Regressor driven incremental instance segmentation for contraband items identification

Detecting suspicious objects contained within passenger baggage is one of the most difficult tasks, even for the security experts. To address this problem, many researchers have developed computer-aided screening methods employing deep learning models to detect the presence of contraband items using X-ray imagery. However, all of these models have limitations or bottlenecks when it comes to detecting prohibited objects that are heavily obscured, cluttered, overlapping, and well concealed within the baggage. To overcome these challenges, we present a novel instance segmentation framework that transforms the conventional semantic segmentation models to perform instance-aware segmentation, via incremental learning, to automatically detect suspicious baggage items.

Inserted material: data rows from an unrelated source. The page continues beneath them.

compound & symmetry & system & theory & remark & result \\
\hline
perovskite SrHfO3 with 2 Sc for Hf and 1 O vacancy in 8 formula units & - & lowest arrangement found, stress-free, space group Pm & LDA & not checked against measurements & computed bandgap energy 3.13 eV \\
gas-phase negative ion formation via e⁻ + IrOF$_{2}$ → IrOF⁻ + F & - & - & r2SCAN-D4//ωB97X-D3(BJ) & not checked against measurements & thermochemical onset at 0 K 1.16 eV \\
capacitor at V = 0 (film: wurtzite Al$_{0.67}$Sc$_{0.33}$N (0001), both electrodes: TiN (111) with Ti termination) & - & 8 cation planes thick, ordered alloy with zigzag chains of the rarer cation, rock-salt TiN strained to fit the film, abrupt single-domain model, with 1 N added for each outermost cation at its top interface, polarized toward the top interface & RPBE on r2SCAN+rVV10 geometries & not checked against measurements; the electrode is strained by up to 5.6% & top-contact Schottky barrier for electrons minus that of the stoichiometric contact 0.21 eV \\
α-AlF$_{3}$ (01$\bar{1}$2) surface with one additional AlF$_{3}$ unit on it & - & reaction Al* + 3 F* + NH3(g) → AlF3(NH3)(g) at the added Al atom (originally bonded to 5 F), 1.92 nm² slab cell & RPBE//r2SCAN+rVV10 & not checked against measurements & overall reaction energy, normalised to the number of atoms removed 0.32 eV \\
amorphous HfO2 with 6.7 F per nm² & - & reaction Hf* + 4 F* + Si(CH3)3(OCH3)(g) → Hf vacancy + HfF3(OCH3)(g) + SiF(CH3)3(g) at a top Hf atom (originally bonded to 5 F and 1 O), 1.19 nm² cell & RPBE//r2SCAN+rVV10 & r2SCAN+rVV10 missed its lab check on which materials etch; one patch of a glass that a learned potential made; the surface is metastable, as it has a lower form & overall reaction energy, normalised to the number of atoms removed 1.32 eV \\
a-SiOCN (11 at.% H, Si$_{40}$O$_{40}$N$_{18}$C$_{10}$H$_{14}$ supercell) & - & one Ne atom, lowest-energy site in one cell, centered 2.88 Å from the nearest atom of the pristine glass, shortest contact Ne–H 2.87 Å & PBE0-D3(BJ) on r2SCAN+rVV10 geometries & not checked against measurements; the glass is a bond-switching model & insertion energy (from the gas phase, negative when bound) -0.08 eV \\
C$_{2}$H$_{2}$(a) → CHC(a) + H(a) on the Ir(211) facet & - & - & r2SCAN+rVV10//rev-vdW-DF2 & the same calculation in rev-vdW-DF2 missed its lab check & E$_{TS}$ − E$_{IS}$, with the adsorbed reactant as initial state 0.50 eV; transition-state energy relative to the gas-phase reactant -3.32 eV \\
organosilicate glass (SiCOH) with two methyl groups to three Si (modelled as Si27C18O45H54) & - & reaction Si-O + H2 → Si-H + H-O of one molecule with one Si-O bond, at one 1.64 Å bond picked for a low transition state, with the attacked Si bonded to 3 O and 1 C, and the leaving O to 2 Si at an angle of 127° to the bond & PBE0-D3(BJ) on r2SCAN+rVV10 geometries & the same calculation in r2SCAN+rVV10 missed its lab check on reaction energies; the glass is a bond-switching model & E(product) − E(empty glass) − E(free molecule) 0.98 eV \\
Cl/AlN(10$\bar{1}$0) with 8.6 Cl atoms nm⁻² adsorbed on the originally clean surface & - & reaction 1/2 Cl2(g) → Cl(surface), 0.93 nm² slab cell & rev-vdW-DF2//r2SCAN+rVV10 & not checked against measurements; a rebuilt layer, which a real surface needn't reach & coverage-averaged reaction energy, 0 → this coverage -1.52 eV; mean differential reaction energy over the coverage step from 6.5 per nm² to this coverage 0.38 eV \\
Σ53 (6-41)[11-2] symmetric tilt grain boundary in fcc Al & - & - & RPBE & not checked against measurements & work of separation, W$_{sep}$ 1.38 J/m² \\
Al$_{3}$Sc & Pm$\bar{3}$m & W at the Sc position (WSc) & optB86b-vdW on r2SCAN geometries & not checked against measurements & solution energy of W relative to bulk W and bulk Sc 2.36 eV \\
Si$_{2}$N$_{2}$O & Cmc2$_{1}$ & H in an interstitial position (H$_{\mathrm{i}}$), charge +1, atom: Si with 1 O at 1.61 Å and 3 N at 1.70 to 1.83 Å, 2.2 Å from the defect & HSE06 ΔSCF on r2SCAN geometries & such values missed their lab check; the frozen core may make Si's shifts 10 to 20% too large & Si 2p core-level binding energy shift from the defect-free crystal 1.25 eV \\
First-principles data

Formula  Symmetry  Case  Theory  Remark  Result
4H-SiC  -  (Hᵢ–Nᵢ) defect complex, energetically preferred configuration in each charge state  DFT-r2SCAN  not checked against measurements  relaxation volume (charge 0) 12.8 Å³; slope of the formation energy with tensile biaxial strain in the (001) plane (charge 0) -379 meV/%; slope of the formation energy with tensile strain under uniaxial stress along [100] (charge 0, minimum over orientations) -211 meV/%; slope of the formation energy with tensile strain under uniaxial stress along [100] (charge 0, maximum over orientations) -33 meV/%
Si  Fd3̄m  Al on Si's site at the extrinsic stacking fault on (111), net charge 0, dopant plus its carrier, as at high doping levels  r2SCAN (VASP)  -  relaxation volume (far from the fault) 5.3 Å³
θ-CuAl₂  I4/mcm  Co(Cu) defect  RPBE  not checked against measurements  relaxation volume -4.0 Å³; slope of the formation energy with tensile biaxial strain in the (001) plane 19 meV/%; slope of the formation energy with tensile strain under uniaxial stress along [100] 6 meV/%
zinc-blende Si₀.₅Ge₀.₅  F4̄3m  Hfᵢ defect, ordered alloy, lowest-energy configuration along the migration path  DFT-PBEsol  not checked against measurements  relaxation volume (charge +1, Fermi level at the valence band top) 15.6 Å³; relaxation volume (charge +1, Fermi level at the conduction band bottom) 12.5 Å³
Ta  Im3̄m  Au(Ta) defect  DFT-r2SCAN  -  relaxation volume (216-site supercell) -2.0 Å³; distance from the defect atom to the nearest Ta atom 2.90 Å; Bader charge of the Au defect atom -1.64 e
HfN  Fm3̄m  diffusion of interstitial O, highest-lying saddle configuration for diffusion in 3D, oxygen neighboured by 4 Hf and 2 N, host nitrogen dislodged from lattice sites  DFT-r2SCAN  rough, from a coarse k-mesh  relaxation volume 14.7 Å³
cubic Y2O3  Ia-3  vacancy of O next to a vacancy of Y, in its lowest form at each charge  DD-r2SCAN  not checked against measurements  relaxation volume (charge -1, Fermi level at the valence band top) 7.1 Å³; relaxation volume (charge -1, Fermi level at the conduction band bottom) 2.4 Å³; slope of the formation energy with tensile biaxial strain in the (001) plane (charge -1, Fermi level at the valence band top, minimum over orientations) -95 meV/%; slope of the formation energy with tensile biaxial strain in the (001) plane (charge -1, Fermi level at the valence band top, maximum over orientations) -52 meV/%; slope of the formation energy with tensile strain under uniaxial stress along [110] (charge -1, Fermi level at the valence band top, minimum over orientations) -75 meV/%; slope of the formation energy with tensile strain under uniaxial stress along [110] (charge -1, Fermi level at the valence band top, maximum over orientations) 33 meV/%
C  Fd-3m  Ag on C's site, in its lowest form at each charge  DFT-r2SCAN  the spin is unsure  relaxation volume (charge -1, Fermi level at the valence band top) 14.6 Å³; relaxation volume (charge -1, Fermi level at the conduction band bottom) 13.8 Å³; slope of the formation energy with tensile biaxial strain in the (001) plane (charge -1, Fermi level at the valence band top) -734 meV/%; slope of the formation energy with tensile strain under uniaxial stress along [110] (charge -1, Fermi level at the valence band top, minimum over orientations) -388 meV/%; slope of the formation energy with tensile strain under uniaxial stress along [110] (charge -1, Fermi level at the valence band top, maximum over orientations) -336 meV/%
HfO2  Pca21  N on O's site next to a vacancy of O, in its lowest form at each charge  DD-r2SCAN  not checked against measurements  relaxation volume (charge 0) 0.7 Å³
alpha-Al2O3  R-3c  interstitial In, in the lowest form on its migration path  DFT-r2SCAN  not checked against measurements  relaxation volume (charge +3, Fermi level at the valence band top) 23.5 Å³; relaxation volume (charge +3, Fermi level at the conduction band bottom) 47.3 Å³
β-Ga₂O₃  -  Sc(Ga) defect, energetically preferred configuration in each charge state  DFT-r2SCAN  not checked against measurements  relaxation volume (charge 0) 6.1 Å³; slope of the formation energy with tensile biaxial strain in the (001) plane (charge 0) -103 meV/%; slope of the formation energy with tensile strain under uniaxial stress along [100] (charge 0) -24 meV/%
wurtzite AlN  P6₃mc  (Ga(Al)–V(N)) defect complex, energetically preferred configuration in each charge state  DFT-r2SCAN  not checked against measurements  relaxation volume (charge 0) 0.9 Å³; slope of the formation energy with tensile biaxial strain in the (001) plane (charge 0) -9 meV/%; slope of the formation energy with tensile strain under uniaxial stress along [100] (charge 0, minimum over orientations) -19 meV/%; slope of the formation energy with tensile strain under uniaxial stress along [100] (charge 0, maximum over orientations) 29 meV/%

This framework leverages knowledge distillation, enabling the model to iteratively learn and retain multiple instances of threat items. By continuously adapting, the model improves its ability to distinguish between different instances, showcasing significant advancements in security and threat detection. To overcome the under-segmentation and over-segmentation problem of the incremental instance segmentation, we introduced the use of a lightweight regressor model that can accurately identify the overlapping instances of the suspicious objects which enables the optimal selection of the segmentation model to perform the required task. Moreover, the proposed framework has been rigorously tested on two publicly available datasets on which it achieved the mask mean average precision scores of 0.54 and 0.51, respectively, at the inference stage. Similarly, the proposed method outperformed the state-of-the-art methods by 5.88%, and 8.51% in terms of mask mean average precision scores across both datasets, respectively. In addition to this, the proposed framework provides an optimal trade-off between performance and efficiency as compared to its competitors.